State v. David M. Hahn, 2000 WI 118, 238 Wis. 2d 889, 618 N.W.2d 528, clarified on reconsideration, 2001 WI 6, on certification
For Hahn: Steven G. Bauer
Issue: “(W)hether the U.S. Constitution requires that an offender be permitted during an enhanced sentence proceeding predicated on a prior conviction to challenge the prior conviction as unconstitutional because the conviction was allegedly based on a guilty plea that was not knowing, intelligent, and voluntary.” ¶3.
Holding:
¶4. We conclude that an offender does not have a federal constitutional right to use the enhanced sentence proceeding predicated on a prior state conviction as the forum in which to challenge the prior conviction, except when the offender alleges that a violation of the constitutional right to a lawyer occurred in the prior state conviction. We further conclude, as a matter of judicial administration, that an offender may not use the enhanced sentence proceeding predicated on a prior conviction as the forum in which to challenge the prior conviction, except when the offender alleges that a violation of the constitutional right to a lawyer occurred in the prior state conviction. Because the defendant in the present case does not allege that a violation of his constitutional right to a lawyer occurred in the prior conviction, he may not challenge his 1994 conviction during this 1997 persistent repeater proceeding.
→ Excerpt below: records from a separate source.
Calculated properties

Formula & Space group & expt. & Theory & Result \\
\hline
ZrFe$_4$Al$_8$ & No. 139 & - & DFT-r2SCAN & magnetisation 0.40 T; spin polarisation at Fermi level -8 % \\
PuAm$_6$O$_{12}$ & No. 148 & - & r²SCAN+U & magnetisation 1.23 T; spin polarisation at Fermi level 100 % \\
Ni$_7$CuZn$_4$ & No. 2 & - & DFT-r2SCAN & magnetisation 0.12 T; spin polarisation at Fermi level -31 % \\
CsCeP$_4$O$_{12}$ & No. 4 & - & r²SCAN+U & magnetisation 0.040 T \\
BaCd$_2$CoF$_8$ & No. 10 & - & r²SCAN+U & magnetisation 0.19 T \\
Ba$_2$CoRhO$_6$ & No. 139 & - & r²SCAN+U & magnetisation 0.54 T; spin polarisation at Fermi level -100 % \\
NaAgRhF$_6$ & No. 102 & - & DFT-r2SCAN & magnetisation 0.092 T; spin polarisation at Fermi level -100 % \\
C10H10CoN4O4 & P21/c & - & r²SCAN+rVV10 & magnetisation 0.14 T \\
nickel antimonide sulfide & No. 31 & - & DFT-r2SCAN & magnetisation 0.10 T; spin polarisation at Fermi level -22 % \\
GdNi & No. 63 & saturation moment per atom 3.7 μB (bulk magnetization) & DFT-r2SCAN & magnetisation 2.13 T; spin polarisation at Fermi level 12 % \\
Sr$_3$Ca$_2$Mg$_4$ & No. 164 & - & DFT-r2SCAN & magnetisation 0.018 T; spin polarisation at Fermi level 10 % \\
YPu3N4 & Cmmm & - & DFT-r2SCAN & magnetisation 1.42 T; spin polarisation at Fermi level 71 % \\
NbCrPt$_2$ & No. 123 & - & DFT-r2SCAN & magnetisation 0.39 T; spin polarisation at Fermi level -5 % \\
GdFe$_2$Si$_2$ & No. 139 & - & DFT-r2SCAN & magnetisation 1.79 T; spin polarisation at Fermi level 22 % \\
Fe2Co & C2/m & Fe2Co (phase not stated): saturation magnetisation 2.43 T (298 K, saturation induction, approximate composition) & DFT-r2SCAN & magnetisation 2.48 T; spin polarisation at Fermi level -27 % \\
La$_2$Y & No. 164 & - & DFT-r2SCAN & magnetisation 0.088 T; spin polarisation at Fermi level 17 % \\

The court previously held that a prior conviction alleged as a sentencing enhancer could be challenged during the sentencing proceeding, as based on an unknowing, involuntary guilty plea; challenged, that is, without much restriction as to the nature of the asserted constitutional infirmity of the enhancer. State v. Baker, 169 Wis. 2d 49, 485 N.W.2d 237 (1992). The court now limits Baker, on the strength of Custis v. United States, 511 U.S. 485 (1994), to claims that the prior conviction was obtained through denial of the right to assistance of counsel (not, it should be stressed, denial of effective assistance, but denial of counsel altogether), ¶17:
Accordingly, we conclude that Baker should be limited to adhere to Custis: In an enhanced sentence proceeding predicated on a prior conviction, the U.S. Constitution requires a trial court to consider an offender’s allegations that the prior conviction is invalid only when the challenge to the prior conviction is based on the denial of the offender’s constitutional right to a lawyer.
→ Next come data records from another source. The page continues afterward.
O<sub>2</sub> molecule at an interstitial site in amorphous InGaZnO with an In:Ga:Zn ratio of 2:1:3, at a void-edge site hosting molecular O<sub>2</sub> (S = 1) at q = 0, neither O coordinated to a metal, E<sub>F</sub> = E<sub>C</sub>, O<sub>2</sub> gas reference by HSE06 (remark: a learned potential made the glass; not checked against measurements, and a related check on crystals missed; without dispersion; one site in one model) → formation energy in charge state 0 0.75 eV, formation energy in charge state -1 0.58 eV, formation energy in charge state -2 0.01 eV
O-site N dopant in a-InGaZnO<sub>4</sub>, original O coordination: 1 Zn at 1.97 Å, 1 Ga at 2.01 Å, 2 In at 2.11 and 2.54 Å, electron chemical potential at the CBM, referred to half a molecule each of N<sub>2</sub> and O<sub>2</sub> by HSE06 (remark: a learned potential made the glass; not checked against measurements, and a related check on crystals missed; a single hole may be bound too weakly; one site in one model) → formation energy in charge state 0 4.82 eV
Cl interstitial in amorphous In-Zn-O (In:Zn = 5:1), at a site where it relaxes in charge state -1 to a chloride ion with Cl–In bond lengths of 2.56, 2.76 and 2.94 Å, Fermi level at the CBM, relative to ½Cl<sub>2</sub> by HSE06 (relaxed in HSE06) (remark: a learned potential made the glass; not checked against measurements; one site in one model) → formation energy in charge state -1 -0.54 eV
near-interface Si vacancy at SiO<sub>2</sub> on Si(001) (model 3), 3.3 Å inside the Si as measured from interface 2, site with 4 bonds to Si, E<sub>F</sub> = 0 (VBM of Si), relative to elemental Si by HSE06 (remark: one site in one model; a nearby site is lower; a lower state of another sort isn't counted; includes a wider rearrangement of the stack; not checked against measurements) → defect formation energy in charge state -1 4.58 eV
RuH(PF3)2 adsorbed on Al-terminated RuAl(100) by r2SCAN+rVV10//rev-vdW-DF2 (remark: the same calculation in rev-vdW-DF2 missed its lab check) → formation energy referenced to solid Ru and gas-phase HF, PH<sub>3</sub> and H<sub>2</sub> -6.45 eV
Co(CH2CHCH)(CO)3 adsorbed on Si-terminated CoSi2(111) by rev-vdW-DF2 (remark: this method missed its lab check) → formation energy referenced to solid Co and gas-phase CH<sub>4</sub>, H<sub>2</sub>O and H<sub>2</sub> 7.62 eV
CH<sub>2</sub>NH<sub>2</sub>/HfSi(210) (Si termination, lattice parameters b < c < a) by RPBE//rev-vdW-DF2 (remark: the same calculation in rev-vdW-DF2 missed its lab check) → E<sub>form</sub> (ref. CH<sub>4</sub>(g), NH<sub>3</sub>(g), H<sub>2</sub>(g)) 1.38 eV
N_O defect in a-In-Ga-Zn-O with a cation ratio of In:Ga:Zn = 4:1:1, parent site O, CN = 3: Ga 1.82 Å, In 2.11 Å, In 2.17 Å, Fermi level: CBM, references: ½N<sub>2</sub>, ½O<sub>2</sub> by r2SCAN (remark: a learned potential made the glass; not checked against measurements, and a related check on crystals missed; a single hole may be bound too weakly; one site in one model) → formation energy in charge state 0 4.68 eV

This new limitation may substantially alter present sentencing procedure by eliminating almost all attacks on enhancement, though the decision is carefully limited to attacks in the present sentencing proceeding (as clarified on reconsideration):
¶28 these administrative considerations may weigh differently in different cases, we conclude that considerations of judicial administration favor a bright-line rule that applies to all cases. We therefore hold that a circuit court may not determine the validity of a prior conviction during an enhanced sentence proceeding predicated on the prior conviction unless the offender alleges that a violation of the constitutional right to a lawyer occurred in the prior conviction. Instead, the offender may use whatever means available under state law to challenge the validity of a prior conviction on other grounds in a forum other than the enhanced sentence proceeding. If successful, the offender may seek to reopen the enhanced sentence. If the offender has no means available under state law to challenge the prior conviction on the merits, because, for example, the courts never reached the merits of this challenge under State v. Escalona-Naranjo, 185 Wis. 2d 168, 517 N.W.2d 157 (1994), or the offender is no longer in custody on the prior conviction, the offender may nevertheless seek to reopen the enhanced sentence. We do not address the appropriate disposition of any such application.
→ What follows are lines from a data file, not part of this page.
| formula | symmetry | system | method | remark | result |
|---|---|---|---|---|---|
| Pd at the Cu(111)/Ru(0001) coincidence interface | - | one solute per 0.72 nm² of interface, lattice-matched at 13:12 surface cells with a 16.1° twist, mismatch strain of -2.7% and -2.7% taken up by Ru | RPBE | the same calculation in r2SCAN missed its lab check; an idealized interface, with no sites tried inside the Ru; the conductor would break within itself first | Rice-Wang strengthening energy per solute atom (positive = strengthening, negative = embrittling), solute remaining on the Cu surface -0.12 eV |
| reaction Ti(NH2)I* + H* → Ti(NH2)* + HI* on the N/Ti-terminated TiN(100) surface | - | - | optB88-vdW//rev-vdW-DF2 | the same calculation in rev-vdW-DF2 missed its lab check; no saddle, and the path may rise further; the top lies below the separated reactants or products | energy of the highest point on the proposed path relative to the reactants adsorbed separately 2.43 eV |
| Cl2 adsorbed on hydroxylated anatase TiO2(001), with 4.7 terminal OH per nm² | - | coverage 0.78 per nm², intact | r2SCAN+rVV10 | the real surface's reconstruction is left out | shortest H···Cl hydrogen-bond distance (surface O-H donor) 2.39 Å; largest change in d(Cl–Cl) from the free to the adsorbed molecule 0.042 Å |
| CH2CCH2 on Pt(111) | - | - | optB88-vdW//rev-vdW-DF2 | the same calculation in rev-vdW-DF2 missed its lab check on binding energies | ΔG_ads (harmonic approximation, 200 °C, 10 Pa) -0.90 eV; ΔG_ads (harmonic approximation, 300 °C, 10 Pa) -0.62 eV; ΔG_ads (harmonic approximation, 400 °C, 10 Pa) -0.35 eV |
| amorphous Si3N4 film surface with NH2 and NH site densities of 4.3 and 4.3 nm⁻², respectively | - | 1,2-ethanedithiol adsorbed, lateral cell area: 1.16 nm² | ωB97M-V//r2SCAN+rVV10 | not checked against measurements; one patch of a glass that a learned potential made; the slab has a lower form | molecular E_ads, negative for exothermic adsorption -0.82 eV |
| gas-phase dissociative ionization e⁻ + Rh(acac)(C4H6) → Rh(acac) + 1,3-C4H6⁺ + 2 e⁻ | - | acac: acetylacetonato, ligand: butadiene | B2GP-PLYP-D3(BJ)//ωB97X-D3(BJ) | not checked against measurements; a ground state's spin is unsure | thermochemical reaction threshold ΔE(0 K) 12.34 eV |
| H interstitial in 2:1:1 (In:Ga:Zn) amorphous In-Ga-Zn oxide | - | sample #6 (171 atoms), Fermi level at the CBM, relative to ½H2 | DD-PBE0 | a learned potential made the glass; not checked against measurements | formation energy at the most stable site in charge state +1 -0.81 eV; lowest formation energy over sites at charge -1, considering only hydride configurations at -1 0.74 eV; E_form at the most stable site (OH beside 2 trapped e⁻, q = -1) 0.51 eV |
| amorphous In-Ga mixed oxide with a molar In-to-Ga ratio of 1:5 | - | O atom (bonded to 3 In and 1 Ga; 3.67 Å from the defect) at interstitial H (charge +1; as a hydroxyl; nearest metals Ga at 2.3 Å, Ga at 2.4 Å, Ga at 2.5 Å, In at 3.1 Å and In at 3.2 Å) | HSE06 on r2SCAN geometries | such values missed their lab check; a learned potential made the glass | ¹⁷O quadrupolar coupling constant C_Q 2.45 MHz |
| amorphous phase of InGaZnO4 (270 K/ps quench) | - | O atom (bonded to 2 In and 1 Ga at 1.87 to 2.15 Å), quenched structure 7, no defects | r²SCAN | such values missed their lab check; a learned potential made the glass | ¹⁷O quadrupolar coupling constant C_Q 5.27 MHz; asymmetry ηQ of the quadrupole coupling tensor 0.64 |
| an extra Li atom in organosilicate glass (SiCOH) with two methyl groups to three Si | - | charge +1, mean over cells | RPA on r2SCAN's orbitals | not checked against measurements; the glass is a bond-switching model; from 1 of 4 cells | ΔEm relative to r2SCAN for migration 10 Å from the lowest site 0.01 eV |
| O vacancy filled by one H in amorphous In-Ga-Zn oxide, In:Ga:Zn atomic ratio 1:3:6 | - | q = +1, d(H–Ga) = 1.65 Å, d(H–Zn) = 1.94 Å, d_min(H···O) = 2.65 Å | r²SCAN | a learned potential made the glass; this method's wavenumbers just missed their lab check | highest harmonic wavenumber of H 1574 cm⁻¹; Bader charge of H -0.46 e |
| regular Sn-Al bond with added H near the interface of amorphous Al2O3 on SnO(001) | - | distance from interface 1 into the SnO: 0.7 Å | HISS | one site in one model; one charge is only metastable; the passivant doesn't stay bonded at the defect; the defect moves or rebonds away from this site; the same calculation in HSE06 missed its lab check | Fermi level position above the SnO VBM where the stable charge state changes between +1 and -1 0.61 eV |
| ionizing collision of an electron with a free CF3CHF molecule producing C2HF3 + F⁺ + 2e | - | parent molecule: 1,2,2,2-tetrafluoroethyl radical | r2SCAN-D4//ωB97X-D3(BJ) | not checked against measurements | thermochemical reaction threshold ΔE(0 K) 20.63 eV |
| amorphous WO3 with 4.1 OH/nm² (model of the native oxide on W) | - | tetrakis(dimethylamido)hafnium adsorbed on a full inhibitor layer of trimethoxy(propyl)silane (bound by Si(nPr)(OMe)3 + H* → SiC5H13O2* + CH4O; 2.0 per nm²), less one molecule per cell,, lateral cell area: 1.46 nm² | transition-state theory on HSE06-D3(BJ)//r2SCAN+rVV10 | not checked against measurements; one patch of a glass that a learned potential made; with estimated vibrations | Arrhenius activation energy of molecular desorption at 250 °C 1.02 eV; log10[k_des,mol (s⁻¹)] at 150 °C 6.9; log10[k_des,mol (s⁻¹)] at 250 °C 9.3; log10[k_des,mol (s⁻¹)] at 350 °C 10.8 |
| surface reaction MoBr(ads) → Mo(ads) + Br(ads) on Si-terminated Mo3Si(110) | - | - | rev-vdW-DF2 | - | Mo-Br separation at the saddle point for the dissociating bond 4.01 Å; imaginary frequency of the transition state (magnitude, rigid slab) 36 cm⁻¹; q_Bader(ads) at the TS -0.31 e; ZPE difference between transition state and initial state -0.01 eV |
| pair of neutral F and Re atoms in vacuum | - | ΔE = E_pair − ΣE_atom, lowest electronic state identified | scalar-relativistic r2SCAN | not checked against measurements | two-body interaction energy at 0.5 Å separation 984.0 eV; two-body interaction energy at 0.6 Å separation 531.6 eV; two-body interaction energy at 0.7 Å separation 293.0 eV |
| amorphous In-Ga mixed oxide with a molar In-to-Ga ratio of 3:1 | - | O atom (bonded to 3 In; 3.67 Å from the defect) at interstitial H (charge -1; as a hydroxyl; nearest metals In at 2.5 Å, In at 2.5 Å, In at 2.8 Å, In at 3.0 Å and In at 3.1 Å) | HSE06 on r2SCAN geometries | such values missed their lab check; a learned potential made the glass; it may ionize in a larger cell; metals trap two of the electrons, and in HSE06 such forms are almost never as stable as charge +1; includes a lasting rearrangement of the glass | ¹⁷O quadrupolar coupling constant C_Q 5.16 MHz |
| hexagonal La2O3 | P-3m1, No. 164 | interstitial Cu atom (Cu_i) | HSE06 | a further charge may be stable; a lower state may be missing; this method missed its lab check | highest stable charge q 3 e; lowest stable charge state -1 e |
| antipolar orthorhombic (Pbca) HfO2 | - | clamped to the polar phase's (111) plane at -1% biaxial strain, in its own lowest orientation | r²SCAN | not checked against measurements | ΔE relative to the polar Pca2_1 film -19.4 meV per formula unit |
| bare ruthenium(0001) | - | reaction Ru(EtCp)2 → C14H17Ru* + H* (by C-H scission; Ru(EtCp)2 = bis(ethylcyclopentadienyl)ruthenium) at a full inhibitor layer of diethyl sulfide (bound by Et2S → C2H5S* + C2H5*; 2.5 per nm²), less one molecule per cell,, lateral cell area: 1.57 nm² | rev-vdW-DF2//r2SCAN+rVV10 | not checked against measurements; the inhibitors move aside, over an unknown barrier | energy of the adsorbed products relative to the separated reactants -0.51 eV |
| ionizing collision of an electron with a free AsHBr2 molecule producing AsHBr + Br⁺ + 2e | - | - | ωB97M-V//ωB97X-D3(BJ) | not checked against measurements | thermochemical reaction threshold ΔE(0 K) 14.20 eV |
| gas-phase dissociative electron attachment e⁻ + ZnMe(dmae) → ZnMe + dmae⁻ | - | dmae: 2-dimethylaminoethoxo | ωB97M-V//ωB97X-D3(BJ) | not checked against measurements | thermochemical reaction threshold ΔE(0 K) 2.46 eV |
| pair of neutral He and Mo atoms in vacuum | - | ΔE = E_pair − ΣE_atom, lowest electronic state identified | scalar-relativistic LDA | not checked against measurements | two-body interaction energy at 2.2 Å separation 0.221 eV; two-body interaction energy at 2.4 Å separation 0.120 eV; two-body interaction energy at 2.6 Å separation 0.061 eV; two-body interaction energy at 2.8 Å separation 0.027 eV; two-body interaction energy at 3 Å separation 0.007 eV |
| clean GaAs(001)-c(4×4)β | - | reaction H2O(g) → OH* + H* (dissociative adsorption) at the two atoms of one dimer (bare As and bare As), the dimer is the middle one of its block, 1.28 nm² cell | rev-vdW-DF2//r2SCAN+rVV10 | r2SCAN+rVV10 missed its lab check on barriers | transition-state energy relative to the adsorbed state 1.94 eV; ETS relative to separated reactants 1.71 eV; reverse reaction barrier 0.50 eV |
| interstitial oxygen in amorphous indium zinc oxide (In:Zn = 5:1) | - | peroxide dumbbell when relaxed at charge 0, O–In bonds of 2.16/2.24 Å at one end and 2.16/2.28 Å at the other, εF at CBM, vs. ½O2 | HSE06 (relaxed in HSE06) | a learned potential made the glass; not checked against measurements, and a related check on crystals missed; one site in one model; includes a lasting rearrangement of the glass | defect formation energy, q = -1 0.62 eV; defect formation energy, q = -2 -0.17 eV |
| gaseous RuCl2(CO)4 | - | name: tetracarbonyldichlororuthenium | binary-encounter-Bethe (BEB) theory on Hartree-Fock orbitals with an ωB97M-V threshold | not checked against measurements; Hartree-Fock's electronic state may differ from DFT's | total electron-impact ionization cross section at 10 eV 0.108 Å²; total electron-impact ionization cross section at 12 eV 0.943 Å²; total electron-impact ionization cross section at 15 eV 2.95 Å²; total electron-impact ionization cross section at 20 eV 6.37 Å²; total electron-impact ionization cross section at 30 eV 12.7 Å²; total electron-impact ionization cross section at 50 eV 18.7 Å² |
| surface reaction RhI* → Rh* + I* on the Al/Rh-terminated RhAl(110) surface | - | - | rev-vdW-DF2 | this method missed its lab check | intrinsic activation energy of the surface step, from the adsorbed reactant 0.37 eV |
| acetic acid adsorbed on fluorinated β-Ga2O3(010), with 2.9 terminal F and 8.7 bridging F per nm² | - | undissociated, 0.73 molecules/nm² | ωB97M-V//r2SCAN+rVV10 | not checked against measurements; the surface is metastable, as it has a lower form | E_ads (negative for stable adsorption) -1.85 eV |
| pair of neutral Sc and Hf atoms in vacuum | - | ΔE = E_pair − ΣE_atom, lowest electronic state identified | scalar-relativistic MP2 | not checked against measurements; lacks spin-orbit coupling, which matters here; less sure, as one determinant describes the pair poorly | two-body interaction energy at 1.8 Å separation 1.903 eV; two-body interaction energy at 2 Å separation -0.028 eV |
| O vacancy with added N near the amorphous Al2O3/amorphous InGa3Zn2O8 interface | - | 1.1 Å into the a-InGa3Zn2O8 from interface 1 | HISS | one site in one model; includes a wider rearrangement of the stack; an unsure charge correction; its depth differs with its charge; the same calculation in HSE06 missed its lab check | (+4/+2) charge transition level above the a-InGa3Zn2O8 VBM 2.28 eV |
| a-Al2O3 with a surface OH coverage of 7.2 per nm² | - | reaction Mo(CO)6 → Mo(CO)5* + CO at a full inhibitor layer of benzenethiol (bound by PhSH + OH* → C6H5S* + H2O; 2.7 per nm²), A = 1.11 nm², P = 10 Pa | transition-state theory on ωB97M-V//r2SCAN+rVV10 | not checked against measurements; an unconfirmed saddle; one patch of a glass that a learned potential made; the slab has a lower form; with estimated vibrations | common logarithm of the net per-site reaction rate in s⁻¹ at 150 °C, competition from other reactions ignored -21.8; common logarithm of the net per-site reaction rate in s⁻¹ at 250 °C, competition from other reactions ignored -17.7; common logarithm of the net per-site reaction rate in s⁻¹ at 350 °C, competition from other reactions ignored -14.9 |
| wurtzite-structure (B4) CoO(0001) with 5.7 bridging OH per nm², standing in for the native oxide of cobalt | - | reaction Ru(EtCp)2 → C14H17Ru* + H* (by C-H scission, and then H2O leaves to the gas; Ru(EtCp)2 = bis(ethylcyclopentadienyl)ruthenium) at a full inhibitor layer of aniline (bound by aniline + OH* → C6H6N* + H2O; 3.6 per nm²), less one molecule per cell,, A = 1.40 nm², P = 10 Pa | transition-state theory on optB88-vdW//r2SCAN+rVV10 | not checked against measurements; other bonds change too; the reference layer relaxed to a lower form; this method nearly closes the oxide's gap; with estimated vibrations | Arrhenius activation energy of the gaseous product's desorption step, 250 °C 1.03 eV; lg(k_des/s⁻¹) for gaseous product desorption, T = 250 °C 7.2 |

The U.S. Supreme Court subsequently held that habeas can’t be sued to support attack on an expired prior even if used to enhance the current sentence. Daniels v. U.S.;Lackawanna Co. D.A. v. Coss. Though the reconsideration clarification supports a more generous view of the right to proceed with a collateral attack under Wisconsin versus federal law, a somewhat casual explanatory aside in a more recent case also suggests otherwise. State v. Lawrence P. Peters, 2001 WI 74 ¶16, 244 Wis. 2d 470, 628 N.W.2d 797: “That is, a defendant may directly rather than collaterally challenge a prior conviction used to enhance a subsequent sentence, and if successful, apply to the court to have the enhanced sentence adjusted.”